9.2.7 Reasoning Evaluation and Optimization

Learning Objectives

Understand why reasoning systems cannot be judged only by final answer accuracy
Understand why process quality, tool efficiency, and cost also need evaluation
Learn common reasoning metrics through a runnable example
Learn how to optimize in a targeted way based on evaluation results

Why is reasoning evaluation more complex than ordinary QA?

Because a reasoning system does not just output a single text

A reasoning Agent often also produces:

multi-step trace
tool call records
intermediate states
final answer

So this is not a single-point output problem, but a process-oriented system problem.

Looking only at final accuracy misses a lot of information

For example, two systems are both 80% correct:

System A averages 3 steps and almost never uses tools unnecessarily
System B averages 9 steps, often repeats searches, and has double the cost

If you only look at accuracy, you may think they are about the same; but in engineering terms, they are at completely different levels.
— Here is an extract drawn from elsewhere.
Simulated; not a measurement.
{"formula": "LuScO3", "space_group": "P6_3cm", "property": "relaxed structure and formation energy", "method": {"name": "r²SCAN", "program": "dft", "known_error": "On oxides and halides in our tests, it missed measured formation enthalpies by 0.07 eV per atom and volumes by 1% on average. Its competing phases and elements may have used one too. Put on one zero, their energies agreed within 0.13 meV per atom in nine of ten, but about one magnetic run in fifty ended in another state."}, "notes": ["A learned potential took the relaxation's first steps, and DFT finished it. No distortion of lower symmetry was looked for, except any that an order of spins or orbitals brings, so the crystal may be unstable against one.", "The hull is built from a list of measured and predicted phases of these elements, in the same method. Most of those were relaxed by a learned potential and then loosely by DFT, which in a few left the potential's cell as it was.", "In our tests the cohesive energies of 22 transition metals missed by 0.4 eV per atom on average, and a compound carries its elements' errors in proportion.", "A label such as Lu1 counts that element's sites, in the structure's order.", "The formation energy is relative to hcp Lu (ferromagnetic in r²SCAN, unlike the real metal; the moments lower that metal by about 25 meV per Lu atom), hcp Sc (ferromagnetic in r²SCAN, unlike the real metal; the moments lower that metal by about 40 meV per Sc atom) and O₂ molecules.", "The relaxed crystal is itself among the listed phases, one from the Materials Project.", "The gap in r²SCAN is typically 20 to 30% too narrow, by our tests."], "values": {"formation_energy_eV_per_atom": -3.815, "energy_above_hull_meV_per_atom": 45, "cohesive_energy_eV_per_atom": 7.19, "band_gap_eV": 3.37, "gap_is_direct": true, "least_direct_gap_eV": 3.37, "density_g_per_cm3": 6.89, "volume_Å3_per_atom": 12.91, "magnetic_order": "none", "dimensions_of_bonding": 3, "is_polar": true, "nearest_neighbours_Å": {"Sc–O": 2.03, "Lu–O": 2.24}, "neighbours": {"Lu1 and Lu2": "7 O at 2.24 to 2.55 Å", "Sc": "5 O (1 at 2.03, 3 at 2.05 and 1 at 2.06 Å) [ScO₅ trigonal bipyramid]", "O1 and O2": "3 Sc at 2.05 to 2.06 Å and 1 Lu at 2.40 to 2.55 Å", "O3 and O4": "1 Sc at 2.03 to 2.05 Å and 3 Lu at 2.24 to 2.32 Å"}, "shortest_distances_of_other_pairs_Å": {"Lu–Sc": 3.41, "Sc–Sc": 3.51, "Lu–Lu": 3.51}, "lowest_mixture_of_other_formulas": [{"formula": "Lu3ScO6", "space_group": "R-3", "share_of_atoms": 0.667, "formation_energy_eV_per_atom": -3.86, "structure_is_by_analogy": true}, {"formula": "Sc2O3", "space_group": "Ia-3", "share_of_atoms": 0.333, "formation_energy_eV_per_atom": -3.857, "structure_is_from": "the Materials Project"}], "energy_above_that_mixture_meV_per_atom": 45}, "structure": {"cell": {"a": 6.082, "c": 12.086}, "sites": [["Lu", "2a", 0, 0, 0], ["Lu", "4b", "1/3", "2/3", 0.0393], ["Sc", "6c", 0.3336, 0, 0.2729], ["O", "2a", 0, 0, 0.3013], ["O", "4b", "1/3", "2/3", 0.2504], ["O", "6c", 0.3055, 0, 0.1037], ["O", "6c", 0.3623, 0, 0.4405]], "relaxed_in": "r²SCAN", "before_relaxation": {"source": "a calculated one from the Materials Project", "space_group": "P6_3cm", "cell": {"a": 6.109, "c": 12.114}, "sites": [["Lu", "2a", 0, 0, 0], ["Lu", "4b", "1/3", "2/3", 0.0382], ["Sc", "6c", 0.3334, 0, 0.2721], ["O", "2a", 0, 0, 0.3009], ["O", "4b", "1/3", "2/3", 0.2491], ["O", "6c", 0.3063, 0, 0.1018], ["O", "6c", 0.3613, 0, 0.4407]]}}, "notes_on_the_results": {"notes": ["Through its 7 O, each Lu shares edges with 6 Lu and 3 Sc, and corners with 3 Sc. Through its 5 O, Sc shares edges with 3 Lu, and corners with 3 Lu and 6 Sc (Sc–O–Sc 117 to 118°).", "Another structure of this formula, one from the Materials Project in space group Pnma, lies 2 meV per atom below the crystal, which counts as a tie, and its volume is about 8% smaller.", "No moments survive from a start with parallel spins.", "The band gap is direct, at Γ."]}, "run_times": {"relaxation_and_ground_state": ["The learned potential PET-MAD, first guess at the structure, which DFT may not use (30 atoms): 12 s on 4 vCPUs (Intel Xeon).", "r²SCAN single point, 2 runs (30 atoms): 25 s (32 k-points, spin-polarised) and 44 s (108 k-points) on 4 vCPUs.", "r²SCAN relaxation (30 atoms, 32 k-points, 6 steps): 43 s on 4 vCPUs (Intel Xeon 6975P-C).", "r²SCAN single point with band energies, 2 runs (30 atoms, 32 k-points): 18 s (bands at 3 k-points) and 89 s (bands at 39 k-points) on 4 vCPUs.", "Together these used 15 vCPU-minutes."]}}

An analogy: not only whether you reached the destination, but also how you got there

If two cars both reach the destination:

one drives there smoothly
the other takes a winding route, brakes hard, and nearly causes an accident

You would not say they performed the same. The same applies to reasoning systems.

The four most common types of metrics for reasoning systems

Final outcome metrics

The most common ones are:

answer accuracy
exact match
pass rate

These answer:

Is the final conclusion correct?

Process quality metrics

For example:

Were any critical steps missed?
Are there contradictions?
Is there any useless looping?

These answer:

Is the process reliable?

Tool usage metrics

For example:

tool success rate
repeated call rate
unnecessary call rate

These answer:

Are tools being used properly?

Cost and efficiency metrics

For example:

average number of steps
average latency
average token cost

These answer:

Is the system worth deploying?

First, run a truly useful evaluation script

The code below compares the trace quality of two agents. It counts:

final answer accuracy
average number of steps
tool success rate
repeated tool call rate

agent_a = [
    {
        "id": "case_1",
        "expected": "59",
        "final_answer": "59",
        "trace": [
            {"tool": "calculator", "ok": True},
        ],
    },
    {
        "id": "case_2",
        "expected": "3-7 working days",
        "final_answer": "3-7 working days",
        "trace": [
            {"tool": "search_policy", "ok": True},
        ],
    },
]

agent_b = [
    {
        "id": "case_1",
        "expected": "59",
        "final_answer": "59",
        "trace": [
            {"tool": "search_policy", "ok": True},
            {"tool": "calculator", "ok": True},
            {"tool": "calculator", "ok": True},
        ],
    },
    {
        "id": "case_2",
        "expected": "3-7 working days",
        "final_answer": "5-10 working days",
        "trace": [
            {"tool": "search_policy", "ok": False},
            {"tool": "search_policy", "ok": True},
        ],
    },
]


def evaluate_agent(cases):
    accuracy = sum(case["final_answer"] == case["expected"] for case in cases) / len(cases)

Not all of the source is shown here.